Zero chance of going back to gas.


We're all nerds here, right? Yeah, thought so.

So what do nerds like doing? Being early adopters, right? And if you're a nerd that also like riding motorcycles (I've finally started to say that instead of the more UK-centric 'motorbikes'), then you pretty much have no choice but to get an electric bike from Zero, right?

I've been thinking about getting a Zero ever since I read about them a few years ago, and really thinking about it every since doing a test ride on one whilst my Triumph was in getting an annual service. Riding home on the Triumph after the Zero ride was the clincher: what would I prefer? A noisy, smoking (albeit retro-cool) riding machine, or one which glides by with a whirr and enough acceleration to make me swallow my teeth? And then there's a tax refund deal for US folks, and a special offer from Zero for this month, and anyway Triumph just updated my model so it looks old and even more clunky now.. and just sign here you say? Sure, don't mind if I do. And a week later, here's me:

 

I'm a daft punk

I'm smiling under there

 

I have been commuting all week on my new SR model, and so far that has cost me about $0.50 in electricity. I've also been grinning a lot, and answering a lot of questions:

Q. Who makes Zero?
A. Zero in California.

Q. Where's the clutch?
A. There isn't one. There are no gears. Just twist it.

Q. What's the range?
A. About 160 miles in commuter type traffic, 80 miles if going faster.

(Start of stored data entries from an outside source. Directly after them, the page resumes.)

A fitted model's guesses

a tetragonal Ba2HfS4(001)/rhombohedral RbHoSe2(0001) heterostructure was studied in ML-r2SCAN+rVV10 with HSE06 band edges (remark: 4f levels left out), where its valence band offset ΔEv (positive if lower in RbHoSe2) equals -2.07 eV. an antifluorite Na2O(111)/hexagonal TlInS2(0001) heterostructure was studied in ML-r2SCAN+rVV10 with HSE06 band edges, where its valence band offset ΔEv (positive if lower in TlInS2) equals -0.81 eV. a tetragonal Sr4As2O(001)/β-FeSi2(010) heterostructure was studied in ML-r2SCAN+rVV10 with HSE06 band edges, where its valence band offset ΔEv (positive if lower in FeSi2) equals -0.56 eV. a rhombohedral MgAl2Se4(0001)/orthorhombic Ag2BaSnSe4(100) heterostructure was studied in ML-r2SCAN+rVV10 with HSE06 band edges, where its valence band offset ΔEv (positive if lower in Ag2BaSnSe4) equals -0.49 eV. a tetragonal Ba2SnO4(001)/cubic Si(110) heterostructure was studied in ML-r2SCAN+rVV10 with HSE06 band edges, where its valence band offset ΔEv (positive if lower in Si) equals -2.55 eV. a fluorite CaF2(110)/monoclinic YNbO4(010) heterostructure was studied in ML-r2SCAN+rVV10 with HSE06 band edges, where its valence band offset ΔEv (positive if lower in YNbO4) equals -1.85 eV. Within ML-r2SCAN+rVV10 with HSE06 band edges, a cubic Li2S(111)/tetragonal BaO2(001) heterostructure is found to have a valence band offset ΔEv (positive if lower in BaO2) of 0.64 eV. Within ML-r2SCAN+rVV10 with HSE06 band edges, a cubic InP(100)/tetragonal SnO2(100) heterostructure, coincidence cell 2 is found to have a valence band offset ΔEv (positive if lower in SnO2) of 2.70 eV. C2/c BiVO4(010) on R-3m KDyS2(10-14) was studied in ML-r2SCAN+rVV10 with HSE06 band edges (remark: 4f levels left out), where its valence band offset ΔEv (positive if lower in KDyS2) equals -1.64 eV. Within ML-r2SCAN+rVV10 with HSE06 band edges, an antifluorite Be2C(111)/InSe(0001) [P-6m2] heterostructure is found to have a valence band offset ΔEv (positive if lower in InSe) of 1.18 eV. a rock-salt LiH(100)/rhombohedral AlF3(0001) heterostructure was studied in ML-r2SCAN+rVV10 with HSE06 band edges, where its valence band offset ΔEv (positive if lower in AlF3) equals 6.69 eV. Within ML-r2SCAN+rVV10 with HSE06 band edges, a cubic AlAs(110)/orthorhombic YCuS2(100) heterostructure is found to have a valence band offset ΔEv (positive if lower in YCuS2) of 0.77 eV. a rhombohedral CuGaO2(01-12)/monoclinic Al2O3(100) heterostructure was studied in ML-r2SCAN+rVV10 with HSE06 band edges, where its valence band offset ΔEv (positive if lower in Al2O3) equals 2.42 eV. Within ML-r2SCAN+rVV10 with HSE06 band edges, a trigonal CuScS2(11-20)/cubic TiPtSn(100) heterostructure is found to have a valence band offset ΔEv (positive if lower in TiPtSn) of -0.64 eV. a hexagonal InN(11-20)/trigonal BaZnO2(01-12) heterostructure was studied in ML-r2SCAN+rVV10 with HSE06 band edges, where its valence band offset ΔEv (positive if lower in BaZnO2) equals 0.75 eV. a tetragonal SrO2(001)/rhombohedral ZnSnF6(11-20) heterostructure was studied in ML-r2SCAN+rVV10 with HSE06 band edges, where its valence band offset ΔEv (positive if lower in ZnSnF6) equals 5.17 eV. Within ML-r2SCAN+rVV10 with HSE06 band edges, I222 Ag2BaSnSe4(100) on P63/mmc Na3P(0001) is found to have a valence band offset ΔEv (positive if lower in Na3P) of -0.02 eV. Within ML-r2SCAN+rVV10 with HSE06 band edges, a zinc-blende ZnTe(110)/rhombohedral BaTiF6(01-12) heterostructure is found to have a valence band offset ΔEv (positive if lower in BaTiF6) of 5.45 eV. Within ML-r2SCAN+rVV10 with HSE06 band edges, a cubic CdTe(110)/cubic Si(111) heterostructure is found to have a valence band offset ΔEv (positive if lower in Si) of -0.67 eV. a hexagonal InS(0001)/orthorhombic AlGaN2(010) [wurtzite (10-10)] heterostructure was studied in ML-r2SCAN+rVV10 with HSE06 band edges, where its valence band offset ΔEv (positive if lower in AlGaN2) equals 0.40 eV. Within ML-r2SCAN+rVV10 with HSE06 band edges, Pmn21 Ag3PSe4(010) on P63/m Ba4Ta2O9(10-10) is found to have a valence band offset ΔEv (positive if lower in Ba4Ta2O9) of 0.70 eV. Within ML-r2SCAN+rVV10 with HSE06 band edges, an orthorhombic perovskite NaMgF3(010)/cubic BeSe(111)A heterostructure, coincidence cell 2 is found to have a valence band offset ΔEv (positive if lower in BeSe) of -5.48 eV. Within ML-r2SCAN+rVV10 with HSE06 band edges, a tetragonal InGaAs2(001) [zincblende (100)]/orthorhombic Sr2Ta2O7(010) heterostructure, coincidence cell 2 is found to have a valence band offset ΔEv (positive if lower in Sr2Ta2O7) of 3.83 eV. Within ML-r2SCAN+rVV10 with HSE06 band edges, a cubic NaCl(100)/hexagonal MoTe2(0001) heterostructure, coincidence cell 2 is found to have a valence band offset ΔEv (positive if lower in MoTe2) of -2.54 eV. a cubic GaN(110)/cubic GaP(110) heterostructure was studied in ML-r2SCAN+rVV10 with HSE06 band edges, where its valence band offset ΔEv (positive if lower in GaP) equals -1.39 eV. a PbFCl-type BaHCl(001)/trigonal B2O3(01-11) heterostructure was studied in ML-r2SCAN+rVV10 with HSE06 band edges, where its valence band offset ΔEv (positive if lower in B2O3) equals 3.28 eV. a cubic Si(110)/tetragonal InGaAs2(100) [zincblende (110)] heterostructure, coincidence cell 4 was studied in ML-r2SCAN+rVV10 with HSE06 band edges, where its valence band offset ΔEv (positive if lower in InGaAs2) equals -0.07 eV. a cubic NaF(100)/orthorhombic Bi2SiO5(100) heterostructure was studied in ML-r2SCAN+rVV10 with HSE06 band edges, where its valence band offset ΔEv (positive if lower in Bi2SiO5) equals -2.26 eV. Within ML-r2SCAN+rVV10 with HSE06 band edges, C2/m Sc2Si2O7(010) on R-3m RbLaO2(0001) is found to have a valence band offset ΔEv (positive if lower in RbLaO2) of -2.01 eV. Within ML-r2SCAN+rVV10 with HSE06 band edges, a trigonal SiO2(10-10)/rhombohedral B(11-20) heterostructure is found to have a valence band offset ΔEv (positive if lower in B) of -5.14 eV. a tetragonal AgAuF4(100)/trigonal SiO2(10-10) heterostructure was studied in ML-r2SCAN+rVV10 with HSE06 band edges, where its valence band offset ΔEv (positive if lower in SiO2) equals 1.96 eV. an orthorhombic AlO2H(100)/tetragonal BiOF(001) heterostructure was studied in ML-r2SCAN+rVV10 with HSE06 band edges, where its valence band offset ΔEv (positive if lower in BiOF) equals 0.16 eV.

4H-SiC–a-Ge2N2O9 interface | ML-r²SCAN with hybrid band edges (remark: a learned potential made the glass; this method failed a lab check) | electron barrier: 1.4 eV
amorphous Ti0.9Si0.1O2 on monolayer MoSe2 | ML-r²SCAN with hybrid band edges (remark: a learned potential made the glass; this method failed a lab check) | electron barrier: 0.1 eV
GaAs–a-In0.7Hf0.3O1.41N0.16 interface | ML-r²SCAN with hybrid band edges (remark: a learned potential made the glass; this method failed a lab check) | electron barrier: -0.5 eV
InGaAs2–a-BeO interface | ML-r²SCAN with hybrid band edges (remark: a learned potential made the glass; this method failed a lab check) | electron barrier: 4.3 eV
GaN–a-P0.8Mg0.2O2.2 interface | ML-r²SCAN with hybrid band edges (remark: a learned potential made the glass; this method failed a lab check) | electron barrier: 4.7 eV
single-layer WS2–a-SrZrO3 interface | ML-r²SCAN with hybrid band edges (remark: a learned potential made the glass; this method failed a lab check) | electron barrier: 3.2 eV
single-layer MoSe2–a-Ti0.8Ta0.2O2.1 interface | ML-r²SCAN with hybrid band edges (remark: a learned potential made the glass; this method failed a lab check) | electron barrier: 0.1 eV
4H-SiC–a-Hf0.8Ti0.2O1.45N0.36 interface | ML-r²SCAN with hybrid band edges (remark: a learned potential made the glass; this method failed a lab check) | electron barrier: -0.1 eV
Ge–a-N0.9Ti0.1O2.45 interface | ML-r²SCAN with hybrid band edges (remark: a learned potential made the glass; this method failed a lab check) | electron barrier: 2.5 eV
single-layer WSe2–a-HfO1.22N0.52 interface | ML-r²SCAN with hybrid band edges (remark: a learned potential made the glass; this method failed a lab check) | electron barrier: 1.2 eV
4H-SiC–a-Al0.7Zr0.3O1.65 interface | ML-r²SCAN with hybrid band edges (remark: a learned potential made the glass; this method failed a lab check) | electron barrier: 1.0 eV
amorphous Pr0.7Si0.3O1.65 on InGaAs2 | ML-r²SCAN with hybrid band edges, after melting in r²SCAN (remark: this method failed a lab check; 4f levels left out) | electron barrier: 3.1 eV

1. Nd3Fe6Ir2 in Im-3m, neutral Fe vacancy, Fe-rich: ML-DFT (r2SCAN) ΔE$_{f}$ 1.07 eV
2. Sc$_{8}$Rh$_{7}$Te$_{2}$ in P4mm, neutral vacant Rh site, Rh-rich: ML-DFT (r2SCAN) ΔE$_{f}$ 1.36 eV
3. Mo$_{2}$OSe$_{3}$ in Immm, neutral vacant Se site, Se-rich: ML-r2SCAN+rVV10 ΔE$_{f}$ 2.72 eV
4. CRu in F$\bar{4}$3m, neutral vacant Ru site, Ru-rich: ML-DFT (r2SCAN) ΔE$_{f}$ 2.96 eV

Q. How long does it take to charge?
A. After my commute, one or two hours. From flat, about 8 hours using a standard 110 volt socket. I could get a fast charger fitted to if it that was a problem (it isn't so far).

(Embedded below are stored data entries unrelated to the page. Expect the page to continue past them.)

Estimates from a network trained on simulations for known or invented materials (not first-principles results)

Within ML-r2SCAN, hexagonal YZn5 (P6/mmm) is found to have a visible light transmission (VLT) through a 10 nm film of 19.4 %. Within ML-r2SCAN, monoclinic Zn2Ga4Ag5BPt5 (C2/m) is found to have a visible light transmission (VLT) through a 10 nm film of 27.7 %. Within ML-r2SCAN, hexagonal Cr4InGeN2 (P-6m2) is found to have a visible light transmission (VLT) through a 10 nm film of 23.5 %. Within ML-r2SCAN, orthorhombic Ca2Au7 (Cmcm) is found to have a visible light transmission (VLT) through a 10 nm film of 36.9 %. Rh2Ir2Cu (P-3m1) was studied in ML-r2SCAN, where its visible light transmission (VLT) through a 10 nm film equals 12.2 %. Within ML-r2SCAN, orthorhombic LaNi3Cu2 (Cmmm) is found to have a visible light transmission (VLT) through a 10 nm film of 22.7 %. orthorhombic SrAg6Sn6 (Immm) was studied in ML-r2SCAN, where its visible light transmission (VLT) through a 10 nm film equals 18.4 %. Within ML-r2SCAN, tetragonal AgGe8Al5 (I-4) is found to have a visible light transmission (VLT) through a 10 nm film of 19.8 %. Within ML-r2SCAN, monoclinic LaAu3C3 (Cm) is found to have a visible light transmission (VLT) through a 10 nm film of 40.8 %. orthorhombic Mn3Al4In12Co3 (Fmm2) was studied in ML-r2SCAN, where its visible light transmission (VLT) through a 10 nm film equals 14.6 %. monoclinic IrRu2Bi4 (C2/m) was studied in ML-r2SCAN, where its visible light transmission (VLT) through a 10 nm film equals 21.9 %. Within ML-r2SCAN, tetragonal ScZnBN (P4/nmm) is found to have a visible light transmission (VLT) through a 10 nm film of 49.7 %. Within ML-r2SCAN, orthorhombic SmGa2B (Pnma) is found to have a visible light transmission (VLT) through a 10 nm film of 19.0 %. RhPtSn6 (P4/mmm) was studied in ML-r2SCAN, where its visible light transmission (VLT) through a 10 nm film equals 16.8 %. Within ML-r2SCAN, hexagonal CsTiTa2S6 (P-62m) is found to have a visible light transmission (VLT) through a 10 nm film of 71.9 %. hexagonal Ti2Ru3Sn (P63/mmc) was studied in ML-r2SCAN, where its visible light transmission (VLT) through a 10 nm film equals 12.7 %. Within ML-r2SCAN, tetragonal Ba2LaAu (P4mm) is found to have a visible light transmission (VLT) through a 10 nm film of 41.3 %. orthorhombic Y2Ru5Si4 (Fmmm) was studied in ML-r2SCAN, where its visible light transmission (VLT) through a 10 nm film equals 28.2 %. Within ML-r2SCAN, tetragonal Nb12NiP3Pt2 (I422) is found to have a visible light transmission (VLT) through a 10 nm film of 16.7 %. Within ML-r2SCAN, tetragonal Ba3Ru8P8 (P4/mmm) is found to have a visible light transmission (VLT) through a 10 nm film of 32.8 %. Sc4Ga4Ge3 (P-62m) was studied in ML-r2SCAN, where its visible light transmission (VLT) through a 10 nm film equals 17.2 %. Sc4ZrIr5 (P4/mmm) was studied in ML-r2SCAN, where its visible light transmission (VLT) through a 10 nm film equals 37.0 %. Within ML-r2SCAN, orthorhombic Ba2PdRhN2 (Pmmm) is found to have a visible light transmission (VLT) through a 10 nm film of 62.3 %. Cu35Sn2SbAu7 (P-62m) was studied in ML-r2SCAN, where its visible light transmission (VLT) through a 10 nm film equals 33.1 %. Within ML-r2SCAN, tetragonal Ca2SrZr (P4/mmm) is found to have a visible light transmission (VLT) through a 10 nm film of 45.4 %. Within ML-r2SCAN, tetragonal HfRh2Pt (P4/mmm) is found to have a visible light transmission (VLT) through a 10 nm film of 25.7 %. Dy3Ga2Ge4 (C2/m) was studied in ML-r2SCAN, where its visible light transmission (VLT) through a 10 nm film equals 20.5 %. tetragonal Hf2AuSi2 (P4/mbm) was studied in ML-r2SCAN, where its visible light transmission (VLT) through a 10 nm film equals 22.2 %. Within ML-r2SCAN, monoclinic LaHfTaN3 (P21/m) is found to have a visible light transmission (VLT) through a 10 nm film of 45.9 %. Within ML-r2SCAN, Nb4RhGe (P4/mcc) is found to have a visible light transmission (VLT) through a 10 nm film of 15.2 %. hexagonal Pt3AgSn4 (P63/mmc) was studied in ML-r2SCAN, where its visible light transmission (VLT) through a 10 nm film equals 25.3 %. orthorhombic Sc3Fe3Zn (Cmcm) was studied in ML-r2SCAN, where its visible light transmission (VLT) through a 10 nm film equals 24.9 %.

Estimates, from a fitted model

Table. ML-estimated volume per atom [Å³].
CeSnMn2: 21.2
VK3C3O17: 14.65
TaPbY: 23.9
MgCr1.85Rh0.15O4: 10.39
EuB6Fe12: 10.35
MnCuS2O8: 11.91
VHoClO3: 15.05
Cu1.92Fe0.08F5: 11.91
Fe3Cs2P4H4O12: 14.38
Sb3N2F11: 16.10
CsCo3O5: 13.57
V4MgH4C4N2O10: 11.57
Ba2TeNi2O6Cl2: 17.07
SnAg2Ge2H2O8: 12.04
Pd17Yb2: 15.60
RbTeCa5O11F (P21/c): 14.35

Summary
As2 Er1 Pt1 Zn1 (space group No. 164)
ML-estimated a-axis length: 3.993 Å
Cs1 F4 Gd1 (No. 225) — ML-estimated lattice constant a: 7.0 Å
At ambient conditions the ML-estimated lattice constant of LaFe12.2Si1.6H0.8 [No. 226] is 10.86 angstroms.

Surrogate-model predictions for known or invented materials.

formula & theory & remark & formation energy E$_f$ [eV atom⁻¹] \\
\hline
amorphous As19Sb21Ga23S37 & ML-r2SCAN+D3 & a learned potential made the glass & -0.3 \\
amorphous S$_{0.4}$As$_{0.33}$Sb$_{0.16}$Si$_{0.11}$ & ML-r2SCAN+D3 & a learned potential made the glass & -0.2 \\
amorphous As oxynitride with 39% N & ML-DFT-r2SCAN & a learned potential made the glass & -1.1 \\
amorphous Sb11Si18Te71 & ML-r2SCAN+D3 & a learned potential made the glass & 0.0 \\
amorphous lanthanum aluminum oxynitride (La$_{0.56}$Al$_{0.44}$O$_{1.306}$N$_{0.129}$) & ML-DFT-r2SCAN & a learned potential made the glass & -3.2 \\
amorphous silicon yttrium magnesium oxynitride (Si$_{0.63}$Y$_{0.19}$Mg$_{0.18}$O$_{1.599}$N$_{0.084}$) & ML-DFT-r2SCAN & a learned potential made the glass & -3.0 \\
amorphous Te$_{0.39}$As$_{0.36}$Se$_{0.18}$Ga$_{0.07}$ & ML-r2SCAN+D3 & a learned potential made the glass & 0.0 \\
amorphous Si$_{0.92}$As$_{0.08}$ & ML-r2SCAN+D3 & a learned potential made the glass & -0.5 \\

Q. Isn't it dangerous as it makes no sound?
A. Well, it makes some sound. Not enough for the guy I was riding behind yesterday who was driving wearing over-the-ear headphones to hear me, that's for sure.

Q. How fast does it go?
A. Very fast. The specs say 0 to 60 in 3.3 seconds and over 100 mph top speed. I'm still cautious so I'm using it in "Eco" mode, which is less crazy than "Sport" mode.

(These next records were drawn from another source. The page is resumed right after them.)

Values estimated by a neural network for possibly hypothetical materials

ML-r2SCAN meta-GGA predicts that Y2O(SO3)2 in P42/ncm, No. 138 has a G of 61 GPa.
ML-r2SCAN meta-GGA gives olivine-type Mn2GeSe4 an effective mass of holes of 0.85 m0.
ML-r2SCAN+rVV10 predicts that Pm-3m SrHg(100) on Fm-3m PbSe(100) (remark: this method failed a lab check) has a work of interfacial separation of 1.04 J/m².
ML-r2SCAN+rVV10 with HSE06 band edges predicts that the bcc V (100)/rhombohedral InF3 (01-12) contact, lattice match 2 (remark: this method failed a lab check) has an electron injection barrier of 0.21 eV.
ML-r2SCAN+D4 gives Sb4PTe7 (01-13) in P-3m1, No. 164 a workfunction of 4.55 eV.
ML-HSE06 hybrid DFT predicts that Br on S's site in Al2S3 in I41/amd (remark: further charges may be stable) has a (+1/0) thermodynamic transition level above the valence band edge of 2.54 eV.
ML-r2SCAN meta-GGA gives InNi on top of amorphous SiO2 (remark: a learned potential made the glass; this method failed a lab check) an EWF of 4.08 eV.
ML-r2SCAN meta-GGA gives Ba2Ti2Al2Zn3N8 in P6322, No. 182 an effective mass of holes of 1.76 m0.
ML-r2SCAN+rVV10 gives Ba2PdIn (01-12) in R3m, No. 160 a workfunction of 2.49 eV.
ML-HSE06 hybrid DFT gives Ba5Hf2N6 in P212121 an estimated band gap of 2.61 eV.
ML-r2SCAN meta-GGA predicts that largely disordered Ir3Lu on top of amorphous ZrO2, with 7 interfacial O atoms per nm² (remark: a learned potential made the glass; this method failed a lab check) has an EWF of 4.79 eV.
ML-GGA-PBEsol gives Hf12V12Cr2As13 in Pmm2 an incompressibility of 178 GPa.
ML-r2SCAN+rVV10 predicts that LaMg3AsP2 in P3m1, No. 156 has a formation energy of -1.10 eV/atom.
ML-r2SCAN+rVV10 with HSE06 band edges gives a substitutional Ho impurity at the W site in ordered W0.5Mo0.5Se2 in P-6m2, No. 187 (remark: further charges may be stable; 4f levels left out) a (0/−1) thermodynamic transition level above the valence band edge of 0.25 eV.
ML-HSE06 hybrid DFT gives Ge2P2Se6 (10-1) in P21/c, No. 14 (from the bulk band edges) an E_vac − E_VBM of 5.87 eV.
ML-r2SCAN+rVV10 predicts that amorphous Ga82Zr18 oxynitride with 82% N (remark: a learned potential made the glass) has a material density of 5.45 g/cm^3.
ML-r2SCAN+rVV10 gives a Zn (0001)/ScN (001) stack (remark: this method failed a lab check) a work of separation (WoS) of 1.06 J/m².
ML-HSE06 hybrid DFT gives Ba4GeN4 in P-1, No. 2 an electronic dielectric constant of 6.07.
ML-r2SCAN+rVV10 gives amorphous Nb51Zr49 oxide (remark: a learned potential made the glass) a formation energy per atom of -3.22 eV/atom.
ML-r2SCAN+rVV10 gives Sc3GaO6 in Cmc21, No. 36 an incompressibility of 179 GPa.
an ML model of a dielectric-dependent hybrid with spin–orbit coupling predicts that the interface of Sr0.5Ca0.5Hf0.5Sn0.5O3 with CaHf0.25Sn0.75O3, pseudomorphic on BaTiO3(001) (remark: this method failed a lab check) has a CBM of CaHf0.25Sn0.75O3 relative to Sr0.5Ca0.5Hf0.5Sn0.5O3 of -1.27 eV.
ML-r2SCAN meta-GGA gives the (001) surface of Na4Pd2O in Pmma a workfunction of 2.41 eV.
ML-r2SCAN+rVV10 with HSE06 band edges predicts that the monoclinic PbTi3O7 (001)/trigonal Si3N4 (10-10) heterointerface has a VBM of PbTi3O7 relative to Si3N4 of -0.81 eV.
ML-r2SCAN meta-GGA gives Mn10InPd4PtRh2 in P-62m, No. 189 a plasma frequency of 2.84 eV.
ML-r2SCAN meta-GGA predicts that non-crystalline Se80S20 (remark: a learned potential made the glass) has a static relative permittivity εr of 7.21.
ML-r2SCAN meta-GGA predicts that a neutral missing Ca atom in Ca3Ti2O10 in Amm2, No. 38 (under calcium-rich conditions) has a defect formation energy of 8.47 eV.
ML-r2SCAN meta-GGA gives largely disordered YBa on top of amorphous ZrO2, with 7 interfacial O atoms per nm² (remark: a learned potential made the glass) a work of separation W_sep without relaxation of 3.79 J/m².
ML-r2SCAN meta-GGA gives a neutral missing Co atom in Co6InGe in P4/mmm, No. 123 (under cobalt-rich conditions) a defect formation energy of 0.51 eV.
ML-r2SCAN+rVV10 with HSE06 band edges predicts that a Pt3Sn (111)/polar orthorhombic hafnia-structured HfO2 (110) stack has an electron injection barrier of 3.27 eV.
ML-r2SCAN meta-GGA gives ordered HgTe0.875Se0.125 in F-43m, No. 216 a bulk resistivity at room temperature of 81 uOhm cm.
ML-r2SCAN+D4 predicts that TeAg2S4 in P2/m, No. 10 has a G of 15.0 GPa.
ML-HSE06 hybrid DFT predicts that Na2ZnRhF7 in Imma, No. 74 has an estimated band gap of 3.97 eV.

Q. How many times have you grabbed the missing clutch lever?
A. Six times this week.

Q. Any regrets?
A. So far, not so much. I wish the mirrors were a little better spaced, and it's tricky to see the speedo as the position is a little more sit-up than my Thruxton, but it's very comfy so far. I wouldn't mind getting a Skully helmet to help with the visibility issues.

Q. Does it come with an app?
A. Haha, yes - you can choose between Eco and Sport modes, or define your own custom mode using your iPhone or Android device and syncing over BlueTooth. No SDK yet, or I'd be thinking about how to get Windows support on there..

 

Comments (2)

  1. Brian Ó Donnchadha says:

    I suppose you know that when an electric motorcycle battery goes on fire, which has happened, it is impossible to quench the fire, the entire machine burns to a crisp and the fumes are noxious. Your motorcycle making noise can also have a safety value. While driving in a country where electric ‘bikes’ proliferate, I was struck by the danger attached to their being silent. Stick to your Triumph. A great bike.

    1. I’m happier with a large battery between my legs compared to a sloshing tank of flammable liquid, to be honest. 🙂

      So far, the riding experience has surpassed my previous 30 (sigh) years of petrol bikes. Just this week, when the weather was quite hot on the ride home, it was a delight to not have a furnace of heat coming up at me from an engine block.

      Other than the occasional nostalgia for the looks of the Triumph (especially the new Thruxton!) there’s just no reason for me not to ride electric.